2. Behold, as the eyes of servants look to the hand of their master,
As the eyes of a maid to the hand of her mistress;
So our eyes look to the Lord our God,
Until He shall be gracious to us.

The opening verse of praise and acknowledgement of God is most certainly true; but we must ask ourselves, "Do I and everyone else in the congregation behave and live our lives as if we are always looking upon the Lord?"

If we are really honest with ourselves, we must answer "No!" because we have all done something against the Lord's will from time to time. We are not always looking upon the Lord.

Now, with this in mind look at verse 2.

Consider our attitude toward those we work for, or toward those to whom we are responsible.

Do we have the same attitude toward them as we do toward the Lord?

Here, I believe our answer is really closer to a "Yes!"

If we looked upon others as we should look upon the Lord, we would look beyond our differences to see the Lord's desire in their lives as we desire it in ours.

But, unfortunately, we in our society are so used to finding fault with everything and with everyone in authority, that we come to look upon the Lord in the same manner.

This is why we are constantly seeking the Lord's grace.

Listen to the remaining verses of this Psalm, and note the inner conflict of what we should be like as opposed to the way the world is like around us.

3. Be gracious to us, O Lord, be gracious to us;
For we are greatly filled with contempt.

4. Our soul is greatly filled
With the scoffing of those who are at ease,
And with the contempt of the proud.

Now, if we were to put on a huge free dinner to attract all the people of the community, and as a prayer before dinner, we would give a copy of this Psalm to everyone to read, wouldn't most of the people read it aloud?

And wouldn't it be true in the lives of most of them, for to the degree that we look upon the Lord and others, so is the response to our prayer.

As we love, so we receive the fullness of God's grace.

God's grace is always around us, but it is our true love that is the receptor of that grace, for without love we cannot live in a state of grace.

The kind of love we're talking about is an unconditional love that extends to the whole of God's creation; to every other person, to every animal, and to the environment.

And believe it or not, our attitude concerning our various jobs is directly related to this love/grace relationship.

Have you ever seen the sign that says, "My Boss is a Jewish carpenter"?

If we say we are Christians, then we are working for the Lord in addition to anyone else for whom we may be working.

In Matthew 25:14-30, we are told a parable about a man and his servants, so that we would relate it to our own working relationship with the Lord.

Listen to what Jesus said.

14. "For it is just like a man about to go on a journey, who called his own slaves [or servants], and entrusted his possessions to them.

15. "And to one he gave five talents [each talent being equivalent to $6,300 in silver, or $525,000 in gold; of which we are not told, but a lot of money in either case], to another, two [talents], and to another, one [talent], each according to his own ability; and he went on his journey.

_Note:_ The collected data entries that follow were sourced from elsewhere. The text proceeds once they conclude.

Cs2KTl3I6 (Cm)

Cs2KTl3I6 was modelled from RbTlI2 (R3m) by replacing Rb by K, then replacing 66.7% of the K by Cs in an ordered pattern.

How was it computed?
We optimised the atoms and lattice with plane-wave r2SCAN in our DFT code, keeping the symmetry. We then ran the hybrid HSE06 (VASP) on the result. For comparison we relaxed it with PBEsol (our DFT code).

Computing times, on virtual CPUs of a shared AMD EPYC server
Method | k-points | One run
r2SCAN (our DFT code) | 4×4×3 | 2.3 min on 2 CPUs
PBEsol (our DFT code) | 4×4×3 | 1.7 min on 1 CPU
LAK (VASP) | 4×4×3 | not given
HSE06 (VASP) | 2×2×2 | not given
One run is the wall time to compute the 12-atom cell from scratch, at fixed geometry with those k-points, plus any analysis of its bands, orbitals and charges, which differs between methods.

Spin-orbit coupling is left out of the properties listed below, though the crystal holds I and Tl. The formation energy's elemental references include the I2 molecule.

Where are the atoms?
data_Cs2KTl3I6
_symmetry_space_group_name_H-M 'Cm'
_symmetry_Int_Tables_number 8
_cell_length_a 8.793
_cell_length_b 15.16
_cell_length_c 9.268
_cell_angle_alpha 90
_cell_angle_beta 108.65
_cell_angle_gamma 90
loop_
_atom_site_label
_atom_site_fract_x
_atom_site_fract_y
_atom_site_fract_z
Cs1 0.1657 0.1645 0.0009
K1 0.667 0 0.9999
I1 0.2322 0.3376 0.7331
I2 0.2698 0 0.7341
I3 0.4437 0 0.2759
I4 0.4132 0.3419 0.2679
Tl1 0.8406 0 0.5099
Tl2 0.3327 0.1681 0.5011

What does the calculation predict?
Property | r2SCAN | HSE06 | PBEsol
Band gap (eV) | 3.31 | 3.67 | 2.70
Formation energy (eV/atom) | −1.346 | n/a | −1.185
Volume per atom (Å³) | 48.77 | n/a | 45.81
Bulk modulus (GPa) | n/a | n/a | 13

In r2SCAN the gap is direct in this ordered cell; the valence edge is mainly I p.

What is known of its stability?
At 0 K, r2SCAN finds a vibration that is very soft or unstable. Its r2SCAN energy of mixing from KTlI2 and CsTlI2 in the R3m structure is +4 meV/atom.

Tetragonal Sn2Cd3SeTe4 from first principles

Sn2Cd3SeTe4 was built from Sn2Ge3SeTe4 (I4/mmm; itself made from Ge5SeTe4 by substitution) by replacing Ge by Cd.

How was it computed?
VASP relaxed the cell in r2SCAN, with PBE PAW potentials (Se, Cd, Sn_d, Te), a 500 eV cutoff, Gaussian smearing of 0.1 eV. A copy was also relaxed with PBEsol (VASP) and the machine-learned potential PET-OMat-S.

Computing times, on virtual CPUs of a shared AMD EPYC server
Method | k-points | One run
r2SCAN (VASP) | 7×7×7 | 3.8 min on 8 CPUs
PBEsol (VASP) | 7×7×7 | 4 min on 2 CPUs
TASK (VASP) | 7×7×7 | 3.5 min on 4 CPUs
HSE06 (VASP) | 4×4×4 | 36 min on 16 CPUs
PET-OMat-S | n/a | under 1 s on 1 CPU
One run is the wall time to compute the 10-atom cell from scratch, at fixed geometry with those k-points, plus any analysis of its bands, orbitals and charges, which differs between methods.

A machine-learned potential finds that this structure, once disturbed, distorts and gains at least 10 meV per atom. The density of states is a broadened average over interpolated bands, and can be 20% or more from the value at the Fermi level itself.

Where are the atoms?
The crystal is tetragonal (I4/mmm). Its primitive cell in POSCAR format:
Sn2Cd3SeTe4
1.0
0 -4.3579 0
-4.3579 0 0
2.179 -2.179 -15.1653
Cd Se Sn Te
3 1 2 4
Direct
0.7984 0.2016 0.4031
0.2016 0.7984 0.5969
0 0 0
0.5 0.5 0
0.5944 0.4056 0.8112
0.4056 0.5944 0.1888
0.9029 0.0971 0.1942
0.3008 0.6992 0.3984
0.6992 0.3008 0.6016
0.0971 0.9029 0.8058

What is known of its stability?
At 0 K, PET-OMat-S finds it unstable, with imaginary vibration at the zone centre (down to 55i cm⁻¹).

What does the calculation predict?
Formation energy (eV/atom): r2SCAN gives −0.373, PBEsol gives −0.298, PET-OMat-S gives −0.313
Volume per atom (Å³): r2SCAN gives 28.80, PBEsol gives 27.71, PET-OMat-S gives 29.55
Bulk modulus (GPa): PET-OMat-S gives 40
Density of states at E_F (states/eV per atom): r2SCAN gives 0.18, PBEsol gives 0.21

It has no band gap in r2SCAN.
C14H14Br2N2OZn (P-1)

C14H14Br2N2OZn was modelled from C14H14Cl2N2OZn (P-1) by replacing Cl by Br.

VASP relaxed the cell in HSE06+D3, with PBE PAW potentials (H, C, N, O, Zn, Br), a 520 eV cutoff, Gaussian smearing of 0.02 eV, 25% exact exchange screened at 0.2 1/Å, and energies, forces and stresses corrected to twice the k-points along each axis by r2SCAN's change. That geometry also served for G0W0@PBEsol (VASP).

Computing times, on virtual CPUs of a shared AMD EPYC server
Method | k-points | One run
HSE06+D3 (VASP) | 2×2×2 | not given
r2SCAN+D3(BJ) (our DFT code) | 3×3×2 | 1.9 min on 2 CPUs
rMS-RPBEl (VASP) | 3×3×2 | not given
r2SCAN+D3(BJ)-ATM (our DFT code) | 3×3×2 | 65 s on 2 CPUs
DD-RSH-CAM (VASP) | 2×2×1 | not given
G0W0@PBEsol (VASP) | 1×1×1 | not given
evGW0@r2SCAN (VASP) | 1×1×1 | not given
One run is the wall time to compute the 68-atom cell from scratch, at fixed geometry with those k-points, plus any analysis of its bands, orbitals and charges, which differs between methods. One run of DD-RSH-CAM (VASP) leaves out the run for its permittivity. Semilocal runs correct the energies, forces and stresses of HSE06+D3 (VASP) for a coarse k-mesh, and a single run's time leaves them out.

The G0W0@PBEsol gap is rough, as its basis and k-mesh aren't fully converged. HSE06+D3 (VASP): In tests on layered crystals, this functional mostly had a layer's own lattice within 1%, but put the layers 2 to 3% too far apart. The HSE06+D3 k-mesh is coarse, which can put its gap about 0.05 eV off.

The crystal is triclinic (P-1). Its primitive cell in extended XYZ format, in Å:
68
Lattice="8.0498 -0.204 -0.0019 -0.6393 9.2375 0.1285 -0.6063 -0.7951 10.5159" pbc="T T T"
H 6.162 0.469 10.4
H 0.642 7.77 0.243
H 6.502 -0.183 1.938
H 0.303 8.422 8.705
H 5.584 0.808 3.988
H 1.221 7.43 6.654
H 5.894 2.653 9.35
H 0.91 5.585 1.292
H 4.142 3.396 6.03
H 2.662 4.842 4.613
H 5.545 2.326 5.798
H 1.26 5.913 4.845
H 3.937 1.87 5.157
H 2.867 6.368 5.485
H 6.144 3.895 7.855
H 0.66 4.343 2.787
H 6.035 5.505 6.029
H 0.769 2.733 4.614
H 4.155 8.35 8.606
H 2.649 -0.112 2.037
H 4.237 6.736 10.454
H 2.567 1.502 0.188
H 4.998 7.533 5.084
H 1.806 0.705 5.558
H 6.571 -0.573 5.937
H 0.233 8.812 4.705
H 4.819 -0.543 6.03
H 1.986 8.781 4.612
C 6.022 2.986 0.901
C 0.782 5.252 9.741
C 6.376 1.655 0.813
C 0.428 6.583 9.829
C 6.22 0.863 1.946
C 0.584 7.375 8.696
C 5.712 1.412 3.104
C 1.092 6.826 7.539
C 5.379 2.773 3.11
C 1.425 5.465 7.532
C 5.521 3.085 10.273
C 1.283 5.154 0.369
C 4.619 2.697 5.353
C 2.185 5.542 5.289
C 5.197 5.203 9.299
C 1.607 3.035 1.344
C 5.703 4.867 8.039
C 1.102 3.372 2.603
C 5.647 5.78 7.004
C 1.157 2.458 3.638
C 5.093 7.05 7.182
C 1.711 1.189 3.46
C 4.603 7.377 8.444
C 2.201 0.861 2.199
C 4.654 6.472 9.489
C 2.15 1.766 1.154
C 5.04 8.031 6.054
C 1.764 0.207 4.588
N 5.54 3.531 2.033
N 1.264 4.708 8.609
N 5.18 4.317 10.391
N 1.624 3.921 0.251
O 4.887 3.428 4.155
O 1.917 4.81 6.487
Br 3.381 6.75 2.334
Br 3.423 1.489 8.309
Br 7.22 6.608 2.915
Br -0.416 1.631 7.727
Zn 5.349 5.567 1.879
Zn 1.455 2.672 8.763

Property | HSE06+D3 | G0W0@PBEsol
Band gap (eV) | 2.89 | 3.82
Volume per atom (Å³) | 11.49 | n/a

In HSE06+D3 the gap is nearly direct; the valence edge is mainly C p; the conduction edge is mainly C p and N p. The self-consistent evGW0@r2SCAN in the program VASP gives a band gap of 4.29 eV. rVV10 in our DFT code disagrees on the band gap, giving 1.90 eV.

FeNi5Al2 (I4/mmm)

FeNi5Al2 was derived from Ni3Al (Pm-3m) by replacing 16.7% of the Ni by Pt in an ordered pattern, then replacing Pt by Fe.

The geometry is from r2SCAN (500 eV cutoff) under symmetry constraints. Values from PBEsol and the machine-learned potential PET-OMat-S follow a separate relaxation.

Computing times, on virtual CPUs of a shared AMD EPYC server
Method | k-points | One run
r2SCAN | 11×11×11 | 2.4 min on 1 CPU
PBEsol | 11×11×11 | 1.7 min on 1 CPU
r2SCAN (second run) | 11×11×11 | 94 s on 1 CPU
PET-OMat-S | n/a | under 1 s on 1 CPU
PBEsol+DMFT (w2dynamics) | 12×12×12 | not given
One run is the wall time to compute the 8-atom cell from scratch, at fixed geometry with those k-points, plus any analysis of its bands, orbitals and charges, which differs between methods. DMFT's k-points and times are for primitive cells, which can have fewer atoms, and one run covers its bands and all the iterations of its loop.

r2SCAN tends to overstate a metal's moments. The density of states is a broadened average over interpolated bands, and can be 20% or more from the value at the Fermi level itself. Bulk FeNi5Al2 was computed with parallel spins. At its relaxed geometry under PBEsol, the lower of two antiparallel starts ends within 15 meV per magnetic atom, so the true order is left open.

Tetragonal, I4/mmm (No. 139), with a = 5.131 Å, c = 6.820 Å
Al 4c (0, 1/2, 0)
Fe 2b (0, 0, 1/2)
Ni 2a (0, 0, 0), 8f (1/4, 1/4, 1/4)

Property | Method and value
Formation energy (eV/atom) | r2SCAN gives −0.369, PBEsol gives −0.372, PET-OMat-S gives −0.368
Spin moment per atom (μB) | r2SCAN gives 0.52, PBEsol gives 0.48
Volume per atom (Å³) | r2SCAN gives 11.22, PBEsol gives 11.08, PET-OMat-S gives 11.45
Bulk modulus (GPa) | PET-OMat-S gives 165
Density of states at E_F (states/eV per atom) | r2SCAN gives 0.49, PBEsol gives 0.84
Highest phonon at Γ (cm⁻¹) | PBEsol gives 380, PET-OMat-S gives 364

It has no band gap in r2SCAN, and the states at the Fermi level are mainly Ni d. The force field EAM disagrees on the bulk modulus, giving 95 GPa. The hybrid HSE06 in a DFT program has no result, as it relaxes the crystal to another structure. Dynamical mean-field theory (PBEsol+DMFT in w2dynamics; U = 6.6 eV and J = 0.82 eV on Fe d; U = 8.5 eV and J = 0.93 eV on Ni d) describes the paramagnet at 600 K. Such results depend on U and J. The paramagnet is a bad metal, in which d electrons of Fe scatter too strongly to form quasiparticles, so it has no mass enhancement. It has unscreened d moments of up to 2.2 μB.

At 0 K, PBEsol finds no imaginary vibration at the zone centre.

So that we really get the feeling of the magnitude of this trust, let's imagine that we were entrusted with gold; so that the very least that any of us would be entrusted with is over one half million dollars.

Consider how we would react, as we look at the actions of the servants of this master.

16. "Immediately the one who had received the five talents went and traded with them, and gained five more talents.

If we still equate this to gold, he now has $5,000,000.00, and has made his boss a $2,500,000.00 profit.

17. "In the same manner the one who had received the two talents gained two more.

He now has $2,000,000.00, and earned his boss a $1,000,000.00 profit.

18. "But he who received the one talent went away and dug in the ground, and hid his master's money.

Well, he didn't earn anything additional, but he protected that which was entrusted to him.

When the boss returns, what do you think his attitude will be about what has taken place?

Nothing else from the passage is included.